• **Work request**
All of the data must be printed exactly; please include every line.

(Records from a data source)

============================================================

| Crystal | Case | Functional | Remark | Harmonic wavenumber [cm-1] |
|---|---|---|---|---|
| p(2×2) buckled-dimer reconstruction of clean Si(100) | gain peak (mostly the antisymmetric C-H stretch of CH3 bonded to C; the lower in wavenumber of 2 such) in the infrared difference spectrum (after less before, reacting groups only, field normal to the surface, 20 cm-1 line width) of the step Hf(NEtMe)4 → Hf(NEtMe)3* + NEtMe*, lateral cell size 1.2 nm² | r2SCAN+rVV10 | the product may have lower forms | 3072 |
cubic ordered Mg$_{0.5}$Zn$_{0.5}$Y$_2$O$_4$ [F$\bar{4}$3m] was studied in r2SCAN, where its static dielectric constant ε$_0$ equals 14.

First-principles data

Task: estimate the DFT (r2SCAN) result for cubic Ba4Bi3MnO12 (Im-3m).
Answer: density of states at the Fermi level with spin-orbit coupling 0.05 per eV per atom

Task: estimate the r²SCAN+rVV10 result for rhombohedral CsPaTe2 (R-3m).
Answer: density of states at the Fermi level with spin-orbit coupling 0.50 per eV per atom

Q: What does DFT (r2SCAN) give for orthorhombic MgHfPt (Pnma)?
A: The density of states at the Fermi level with spin-orbit coupling is 0.43 per eV per atom and the E_coh (SOC) is 5.15 eV/atom.

Q: What does DFT (r2SCAN) give for cubic LiPt2 (Fd-3m)?
A: The density of states at the Fermi level with spin-orbit coupling is 0.41 per eV per atom and the E_coh (SOC) is 4.40 eV/atom.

Simulation summary

Si7C (Amm2), strained +3.38% in shear between [100] and [001] | HSEsol (remark: without LO-TO splitting) | maximum zone-center phonon frequency (no LO-TO splitting): 661 cm-1
Ir3CoSb4Se4 (R3) | DD-r2SCANH | theoretical lowest direct band-gap energy E_dir: 1.704 eV
Sn2As2STe4 (P-3m1), with the lattice vectors of Sn2Sb2STe4 | r2SCAN+rVV10 | avg. NN distance rNN: 2.950 Å | avg. NN distance at the As site (6 neighbors): 2.979 Å
Cs2SrF4 (I4/mmm), +1% biaxial strain in the (001) plane | PBEsol | strain energy per atom: 0.995 meV per atom | average in-plane stress (tensile positive): 0.664 GPa
rhombohedral LAO (R-3c) | PBEsol | lowest q = 0 optical phonon frequency ν_opt (minus sign if imaginary): 28.16 cm-1 | mean κ_lat (T = 300 K): 8.140 W/mK | lattice thermal conductivity κ⊥ (normal to c) at 300 K: 7.436 W/mK | κL,c(300 K): 9.548 W/mK | mean phonon thermal conductivity κph at 300 K, excluding phonon-isotope scattering: 8.148 W/mK; vs experimental value: thermal conductivity = 11.5 W/(m K) (295 K, dc heated bar), thermal conductivity = 0.32 W/(cm K), or 32 W/(m K) (single crystal, substrate at superconducting YBCO bolometer operating temperature), thermal conductivity = 9 W/(m K) (295 K)
AgLi3I4 (I-42m) | PBEsol+D3(BJ) | CBM effective mass: 0.31 m_e
pyrite-type platinum diarsenide | HSE06 | theoretical energy band gap: 0.68 eV; vs experimental value: band gap = 0.5 eV (polycrystal, thermal gap, approximate, sintered sample, resistivity vs temperature)
lanthana (La2O3) (R-3) | PBEsol | VRH shear modulus G: 45.74 GPa | VRH Young's modulus: 118.0 GPa | energy difference ΔE with respect to the P-3m1 phase: 99.63 meV per atom | Poisson's ratio (Voigt–Reuss–Hill average): 0.289 | aggregate compressional wave velocity VP: 5.137 km s⁻¹
Ga3As2Sb (P3m1), with the lattice vectors of In3As2Sb | r2SCAN+D3(BJ) | D(E) averaged from about 0.2 eV below to about 0.2 eV above EF: 0.042 states/eV per atom
Ta2AlLuO8 (P2/m) | PBEsol | lowest q = 0 optical phonon frequency ν_opt (minus sign if imaginary): 39.87 cm-1 | average high-frequency dielectric constant: 4.931 | directionally averaged long-wavelength refractive index: 2.220
Cu2CaSiO4 (I-42m) | r²SCAN | lowest q = 0 optical phonon frequency ν_opt (minus sign if imaginary): -50.03 cm-1
Ga3C (R-3m) | PET-OMat-S (machine-learned potential) | C44: 14.86 GPa | Poisson's ratio (Voigt–Reuss–Hill average): 0.296 | aggregate compressional wave velocity VP: 4.258 km s⁻¹ | polycrystalline shear wave velocity: 2.294 km s⁻¹ | θD from elastic constants: 310.3 K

============================================================

• **Solution to this task**
| Crystal | Case | Functional | Remark | Harmonic wavenumber [cm-1] |
|---|---|---|---|---|
| p(2×2) buckled-dimer reconstruction of clean Si(100) | gain peak (mostly the antisymmetric C-H stretch of CH3 bonded to C; the lower in wavenumber of 2 such) in the infrared difference spectrum (after less before, reacting groups only, field normal to the surface, 20 cm-1 line width) of the step Hf(NEtMe)4 → Hf(NEtMe)3* + NEtMe*, lateral cell size 1.2 nm² | r2SCAN+rVV10 | the product may have lower forms | 3072 |
cubic ordered Mg$_{0.5}$Zn$_{0.5}$Y$_2$O$_4$ [F$\bar{4}$3m] was studied in r2SCAN, where its static dielectric constant ε$_0$ equals 14.

First-principles data

Task: estimate the DFT (r2SCAN) result for cubic Ba4Bi3MnO12 (Im-3m).
Answer: density of states at the Fermi level with spin-orbit coupling 0.05 per eV per atom

Task: estimate the r²SCAN+rVV10 result for rhombohedral CsPaTe2 (R-3m).
Answer: density of states at the Fermi level with spin-orbit coupling 0.50 per eV per atom

Q: What does DFT (r2SCAN) give for orthorhombic MgHfPt (Pnma)?
A: The density of states at the Fermi level with spin-orbit coupling is 0.43 per eV per atom and the E_coh (SOC) is 5.15 eV/atom.

Q: What does DFT (r2SCAN) give for cubic LiPt2 (Fd-3m)?
A: The density of states at the Fermi level with spin-orbit coupling is 0.41 per eV per atom and the E_coh (SOC) is 4.40 eV/atom.

Simulation summary

Si7C (Amm2), strained +3.38% in shear between [100] and [001] | HSEsol (remark: without LO-TO splitting) | maximum zone-center phonon frequency (no LO-TO splitting): 661 cm-1
Ir3CoSb4Se4 (R3) | DD-r2SCANH | theoretical lowest direct band-gap energy E_dir: 1.704 eV
Sn2As2STe4 (P-3m1), with the lattice vectors of Sn2Sb2STe4 | r2SCAN+rVV10 | avg. NN distance rNN: 2.950 Å | avg. NN distance at the As site (6 neighbors): 2.979 Å
Cs2SrF4 (I4/mmm), +1% biaxial strain in the (001) plane | PBEsol | strain energy per atom: 0.995 meV per atom | average in-plane stress (tensile positive): 0.664 GPa
rhombohedral LAO (R-3c) | PBEsol | lowest q = 0 optical phonon frequency ν_opt (minus sign if imaginary): 28.16 cm-1 | mean κ_lat (T = 300 K): 8.140 W/mK | lattice thermal conductivity κ⊥ (normal to c) at 300 K: 7.436 W/mK | κL,c(300 K): 9.548 W/mK | mean phonon thermal conductivity κph at 300 K, excluding phonon-isotope scattering: 8.148 W/mK; vs experimental value: thermal conductivity = 11.5 W/(m K) (295 K, dc heated bar), thermal conductivity = 0.32 W/(cm K), or 32 W/(m K) (single crystal, substrate at superconducting YBCO bolometer operating temperature), thermal conductivity = 9 W/(m K) (295 K)
AgLi3I4 (I-42m) | PBEsol+D3(BJ) | CBM effective mass: 0.31 m_e
pyrite-type platinum diarsenide | HSE06 | theoretical energy band gap: 0.68 eV; vs experimental value: band gap = 0.5 eV (polycrystal, thermal gap, approximate, sintered sample, resistivity vs temperature)
lanthana (La2O3) (R-3) | PBEsol | VRH shear modulus G: 45.74 GPa | VRH Young's modulus: 118.0 GPa | energy difference ΔE with respect to the P-3m1 phase: 99.63 meV per atom | Poisson's ratio (Voigt–Reuss–Hill average): 0.289 | aggregate compressional wave velocity VP: 5.137 km s⁻¹
Ga3As2Sb (P3m1), with the lattice vectors of In3As2Sb | r2SCAN+D3(BJ) | D(E) averaged from about 0.2 eV below to about 0.2 eV above EF: 0.042 states/eV per atom
Ta2AlLuO8 (P2/m) | PBEsol | lowest q = 0 optical phonon frequency ν_opt (minus sign if imaginary): 39.87 cm-1 | average high-frequency dielectric constant: 4.931 | directionally averaged long-wavelength refractive index: 2.220
Cu2CaSiO4 (I-42m) | r²SCAN | lowest q = 0 optical phonon frequency ν_opt (minus sign if imaginary): -50.03 cm-1
Ga3C (R-3m) | PET-OMat-S (machine-learned potential) | C44: 14.86 GPa | Poisson's ratio (Voigt–Reuss–Hill average): 0.296 | aggregate compressional wave velocity VP: 4.258 km s⁻¹ | polycrystalline shear wave velocity: 2.294 km s⁻¹ | θD from elastic constants: 310.3 K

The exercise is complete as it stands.